* _WORK INSTRUCTION_
Transcribe the records that follow, preserving every word.
- Opening Delimiter -
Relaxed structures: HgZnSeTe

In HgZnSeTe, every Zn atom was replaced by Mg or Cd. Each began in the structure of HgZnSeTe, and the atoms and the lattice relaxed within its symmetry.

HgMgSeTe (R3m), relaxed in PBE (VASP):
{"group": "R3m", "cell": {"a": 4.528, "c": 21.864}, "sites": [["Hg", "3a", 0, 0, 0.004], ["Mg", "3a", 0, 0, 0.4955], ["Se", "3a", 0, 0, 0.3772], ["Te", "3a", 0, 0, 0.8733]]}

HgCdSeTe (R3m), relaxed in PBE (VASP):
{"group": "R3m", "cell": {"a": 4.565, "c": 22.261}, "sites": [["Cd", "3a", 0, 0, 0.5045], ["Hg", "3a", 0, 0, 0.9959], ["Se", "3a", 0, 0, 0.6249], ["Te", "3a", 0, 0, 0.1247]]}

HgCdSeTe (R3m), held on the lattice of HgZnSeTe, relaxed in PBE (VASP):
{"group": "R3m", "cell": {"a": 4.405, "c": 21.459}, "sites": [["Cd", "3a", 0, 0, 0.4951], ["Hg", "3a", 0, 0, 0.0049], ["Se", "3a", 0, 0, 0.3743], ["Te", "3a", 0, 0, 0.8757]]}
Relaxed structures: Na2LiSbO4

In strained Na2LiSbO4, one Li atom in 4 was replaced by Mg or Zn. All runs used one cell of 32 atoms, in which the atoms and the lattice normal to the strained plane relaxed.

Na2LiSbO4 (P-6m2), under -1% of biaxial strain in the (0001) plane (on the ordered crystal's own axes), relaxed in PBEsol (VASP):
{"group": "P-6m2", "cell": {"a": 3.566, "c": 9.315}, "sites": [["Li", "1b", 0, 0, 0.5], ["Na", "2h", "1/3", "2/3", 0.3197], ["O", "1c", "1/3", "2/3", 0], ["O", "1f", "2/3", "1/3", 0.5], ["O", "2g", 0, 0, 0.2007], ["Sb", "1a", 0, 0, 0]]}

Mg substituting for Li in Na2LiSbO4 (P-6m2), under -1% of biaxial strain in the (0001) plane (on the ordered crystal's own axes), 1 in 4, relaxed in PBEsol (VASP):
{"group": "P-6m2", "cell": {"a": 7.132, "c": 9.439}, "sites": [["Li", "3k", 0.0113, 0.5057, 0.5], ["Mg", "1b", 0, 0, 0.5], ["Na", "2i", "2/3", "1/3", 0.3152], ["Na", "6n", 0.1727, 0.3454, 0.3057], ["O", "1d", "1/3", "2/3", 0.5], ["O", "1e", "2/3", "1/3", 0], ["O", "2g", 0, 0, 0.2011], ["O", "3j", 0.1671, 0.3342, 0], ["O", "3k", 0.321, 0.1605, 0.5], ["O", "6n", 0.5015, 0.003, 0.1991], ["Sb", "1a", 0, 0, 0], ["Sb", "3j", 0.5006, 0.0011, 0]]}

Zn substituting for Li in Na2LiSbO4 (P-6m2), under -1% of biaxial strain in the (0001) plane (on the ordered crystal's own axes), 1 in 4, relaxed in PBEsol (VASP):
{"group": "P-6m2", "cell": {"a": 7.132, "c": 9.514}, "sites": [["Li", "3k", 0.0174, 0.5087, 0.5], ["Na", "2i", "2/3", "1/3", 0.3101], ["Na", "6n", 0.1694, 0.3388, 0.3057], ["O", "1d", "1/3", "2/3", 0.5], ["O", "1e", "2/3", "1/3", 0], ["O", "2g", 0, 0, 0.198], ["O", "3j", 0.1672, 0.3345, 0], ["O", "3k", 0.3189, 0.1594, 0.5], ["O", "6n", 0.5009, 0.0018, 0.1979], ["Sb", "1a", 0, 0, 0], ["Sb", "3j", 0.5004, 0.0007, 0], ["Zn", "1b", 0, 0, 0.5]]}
- Closing Delimiter -
* _SOLUTION TO THE PROBLEM_
Relaxed structures: HgZnSeTe

In HgZnSeTe, every Zn atom was replaced by Mg or Cd. Each began in the structure of HgZnSeTe, and the atoms and the lattice relaxed within its symmetry.

HgMgSeTe (R3m), relaxed in PBE (VASP):
{"group": "R3m", "cell": {"a": 4.528, "c": 21.864}, "sites": [["Hg", "3a", 0, 0, 0.004], ["Mg", "3a", 0, 0, 0.4955], ["Se", "3a", 0, 0, 0.3772], ["Te", "3a", 0, 0, 0.8733]]}

HgCdSeTe (R3m), relaxed in PBE (VASP):
{"group": "R3m", "cell": {"a": 4.565, "c": 22.261}, "sites": [["Cd", "3a", 0, 0, 0.5045], ["Hg", "3a", 0, 0, 0.9959], ["Se", "3a", 0, 0, 0.6249], ["Te", "3a", 0, 0, 0.1247]]}

HgCdSeTe (R3m), held on the lattice of HgZnSeTe, relaxed in PBE (VASP):
{"group": "R3m", "cell": {"a": 4.405, "c": 21.459}, "sites": [["Cd", "3a", 0, 0, 0.4951], ["Hg", "3a", 0, 0, 0.0049], ["Se", "3a", 0, 0, 0.3743], ["Te", "3a", 0, 0, 0.8757]]}
Relaxed structures: Na2LiSbO4

In strained Na2LiSbO4, one Li atom in 4 was replaced by Mg or Zn. All runs used one cell of 32 atoms, in which the atoms and the lattice normal to the strained plane relaxed.

Na2LiSbO4 (P-6m2), under -1% of biaxial strain in the (0001) plane (on the ordered crystal's own axes), relaxed in PBEsol (VASP):
{"group": "P-6m2", "cell": {"a": 3.566, "c": 9.315}, "sites": [["Li", "1b", 0, 0, 0.5], ["Na", "2h", "1/3", "2/3", 0.3197], ["O", "1c", "1/3", "2/3", 0], ["O", "1f", "2/3", "1/3", 0.5], ["O", "2g", 0, 0, 0.2007], ["Sb", "1a", 0, 0, 0]]}

Mg substituting for Li in Na2LiSbO4 (P-6m2), under -1% of biaxial strain in the (0001) plane (on the ordered crystal's own axes), 1 in 4, relaxed in PBEsol (VASP):
{"group": "P-6m2", "cell": {"a": 7.132, "c": 9.439}, "sites": [["Li", "3k", 0.0113, 0.5057, 0.5], ["Mg", "1b", 0, 0, 0.5], ["Na", "2i", "2/3", "1/3", 0.3152], ["Na", "6n", 0.1727, 0.3454, 0.3057], ["O", "1d", "1/3", "2/3", 0.5], ["O", "1e", "2/3", "1/3", 0], ["O", "2g", 0, 0, 0.2011], ["O", "3j", 0.1671, 0.3342, 0], ["O", "3k", 0.321, 0.1605, 0.5], ["O", "6n", 0.5015, 0.003, 0.1991], ["Sb", "1a", 0, 0, 0], ["Sb", "3j", 0.5006, 0.0011, 0]]}

Zn substituting for Li in Na2LiSbO4 (P-6m2), under -1% of biaxial strain in the (0001) plane (on the ordered crystal's own axes), 1 in 4, relaxed in PBEsol (VASP):
{"group": "P-6m2", "cell": {"a": 7.132, "c": 9.514}, "sites": [["Li", "3k", 0.0174, 0.5087, 0.5], ["Na", "2i", "2/3", "1/3", 0.3101], ["Na", "6n", 0.1694, 0.3388, 0.3057], ["O", "1d", "1/3", "2/3", 0.5], ["O", "1e", "2/3", "1/3", 0], ["O", "2g", 0, 0, 0.198], ["O", "3j", 0.1672, 0.3345, 0], ["O", "3k", 0.3189, 0.1594, 0.5], ["O", "6n", 0.5009, 0.0018, 0.1979], ["Sb", "1a", 0, 0, 0], ["Sb", "3j", 0.5004, 0.0007, 0], ["Zn", "1b", 0, 0, 0.5]]}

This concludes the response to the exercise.